Judgments were read out on Wednesday afternoon by the Court of Appeal assistant registrar, Tumwebaze Ayebare on behalf of the three Justices Cheborion Barishaki, Madrama Izama, and Elizabeth Musoke.
Tumwebaze told reporters that two of the cases were dropped on the very first day when the session started in August.
The cases were mostly murder, aggravated defilement, robbery and illegal possession of firearms and ammunition.
Tumwebaze noted that three convicts; who were on murder case were acquitted fully these included Julius Byaruhanga, Kato Godfrey and Grace Kasande, while seven were sent home after the court of appeal revised their sentences, found they had already completed their sentences.
One of the convicts, Jackson Tarindekura who in 2004 was sentenced to life imprisonment, had his sentence overturned and was given 27 years commencing the date of conviction which was August 13, 2004.
Others who had been sentenced to life imprisonment but had their sentence reduced included James Turyomwe (murder) from Kabale.

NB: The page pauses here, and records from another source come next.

Compound & Space group & System & Theory & Remark & Result & expt. \\
\hline
reaction Ru(EtCp)(dmpd)* + O* → Ru(cyclo[C(CHCH3)CHCHCHCH])(dmpd)* + OH* on Ru(0001) & - & dmpd: 2,4-dimethylpentadienyl & harmonic transition-state theory on r²SCAN+rVV10//rev-vdW-DF2 & the same calculation in rev-vdW-DF2 missed its lab check on barriers; an adsorbed state has a lower form, perhaps behind a barrier; no saddle, and the path may rise further & log10 of the forward rate constant in s⁻¹ at 200 °C, per site at unit coverages -3.0; log10 of the forward rate constant in s⁻¹ at 300 °C, per site at unit coverages -0.3; log10 of the forward rate constant in s⁻¹ at 400 °C, per site at unit coverages 1.6 & - \\
OH-terminated α-cristobalite SiO$_{2}$(101) (4.9 single silanols/nm²) & - & etch step (*NH)3SiF + HCl(g) → (*NH)2SiClF + *NH2 (HCl breaking the Si-N back bond; NH in place of three of the site's O neighbours), 1.63 nm² cell & ωB97M-V//r²SCAN+rVV10 & r2SCAN+rVV10 missed its lab check on barriers; a higher saddle may lie on the way; the saddle covers only a later part of the step; the saddle covers only part of the step & E$_{TS}$ − E$_{intermediate}$ for the reverse step 0.25 eV & - \\
niobium tetrachloride & C2/m, No. 12 & - & RPBE//rev-vdW-DF2 & not checked against measurements & formation energy -1.21 eV per atom & formation enthalpy -694.5 kJ/mol (298 K) \\
OsAl & Pm$\bar{3}$m, No. 221 & C in an interstitial position, under 1 bar each of CH4 and H2, if no compound forms & r²SCAN & not checked against measurements & log₁₀ c$_{eq}$ (dissolved C atoms per host atom, T = 100 °C) -28.8; log₁₀ c$_{eq}$ (dissolved C atoms per host atom, T = 400 °C) -13.6; log₁₀ c$_{eq}$ (dissolved C atoms per host atom, T = 800 °C) -6.3 & - \\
| crystal | space group | system | functional | remark | result | measured |
|---|---|---|---|---|---|---|
| YAg2In2 | I4/mmm | - | r²SCAN | - | formation energy -0.3 eV atom⁻¹ | - |
| ordered NbW₀.₅Mo₀.₅Se₄ | Pmm2, #25 | +2.25% [100] uniaxial strain | r2SCAN+D3(BJ) | - | volume 22 Å^3/atom | - |
| La₄IrO₇ | C2/m, #12 | at 6 GPa | MACE-MPA-0 (machine-learned potential) | - | volume 15 Å^3/atom | - |
| MoRh | Pmma, #51 | - | r2SCAN+SOC | - | calculated band gap 0.0 eV | MoRh (phase not stated): band gap = 0 eV (a metal, no gap) |
| Fe₅Ga₂Si | I4/mmm, #139 | (001) biaxial strain, ε_∥ = +1.5%, ε_⊥ = 0 | PBEsol+DMFT | - | calculated band gap 0.0 eV | - |
| RuCo₄Al₅ | P4/mmm, #123 | - | AM05 | doubtful: it includes the strain energy of another functional's geometry | formation energy -0.6 eV atom⁻¹ | - |
| SiO₂ | P1, #1 | - | HSE06 | - | electron band mass 0.58 m_e | SiO2 (amorphous): electron mass = 0.5 m_e (film, tunnelling effective mass, thermally grown thin oxide, Fowler-Nordheim tunnelling) |
| Pd10SeS7 | P1 | -1% uniaxial strain along [010] | PBEsol | - | volume 17 Å^3/atom | - |
| In4GaP4Bi | R3m | -3% biaxial strain in the (0001) plane | r²SCAN | - | strain perpendicular to the (0001) plane 2.483 % | - |
| ThMn₂Si₂ | I4/mmm, #139 | FM configuration | r²SCAN | - | magnetization M 0.9 μB per atom | - |
| Ti₅WRu₄ | P4/mmm, #123 | - | r²SCAN | - | volume 15 Å^3/atom | - |
| TiFe₂Ga | Fm3̄m, #225 | - | r²SCAN | doubtful | magnetization M 0.9 μB per atom | - |
| Hf₂ReS₃Se₃ | Cm, #8 | - | r2SCAN+rVV10 | - | volume 22 Å^3/atom | - |
| Ca₂Pd₆B | Fm3̄m, #225 | - | LDA | - | DOS near E_F (about ±0.2 eV) 0.198 states/eV per atom | - |
| WPt₇ | I4/mmm, #139 | - | r²SCAN | - | theoretical density 20.93 g/cm^3; average nearest-neighbour interatomic distance 2.748 Å; lattice parameter a 3.956 Å; lattice parameter c 15.71 Å; mean bond length between the W site and its 12 nearest neighbours 2.753 Å | - |
| Sr₂RhZn | P2₁/m, #11 | - | PBEsol | - | volume 27 Å^3/atom | - |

Turyomwe was ordered to stay in custody waiting for an order from the minister of internal affairs since at the time of committing the offence, he was insane while Richard Mbarushimana (murder) had been sentenced to killing by hanging was reduced to 20 years to be served from the date of conviction in 2014.
Majority of the rulings were reductions of jail terms of the convicts, as the initial judgments were found to be harsh according to the judges.
“If you follow the sentencing guidelines, these sentences handled by high court were okay but some of them were considered to be harsh looking at circumstances of each case—especially the age of the offenders,” Tumbwebaze said.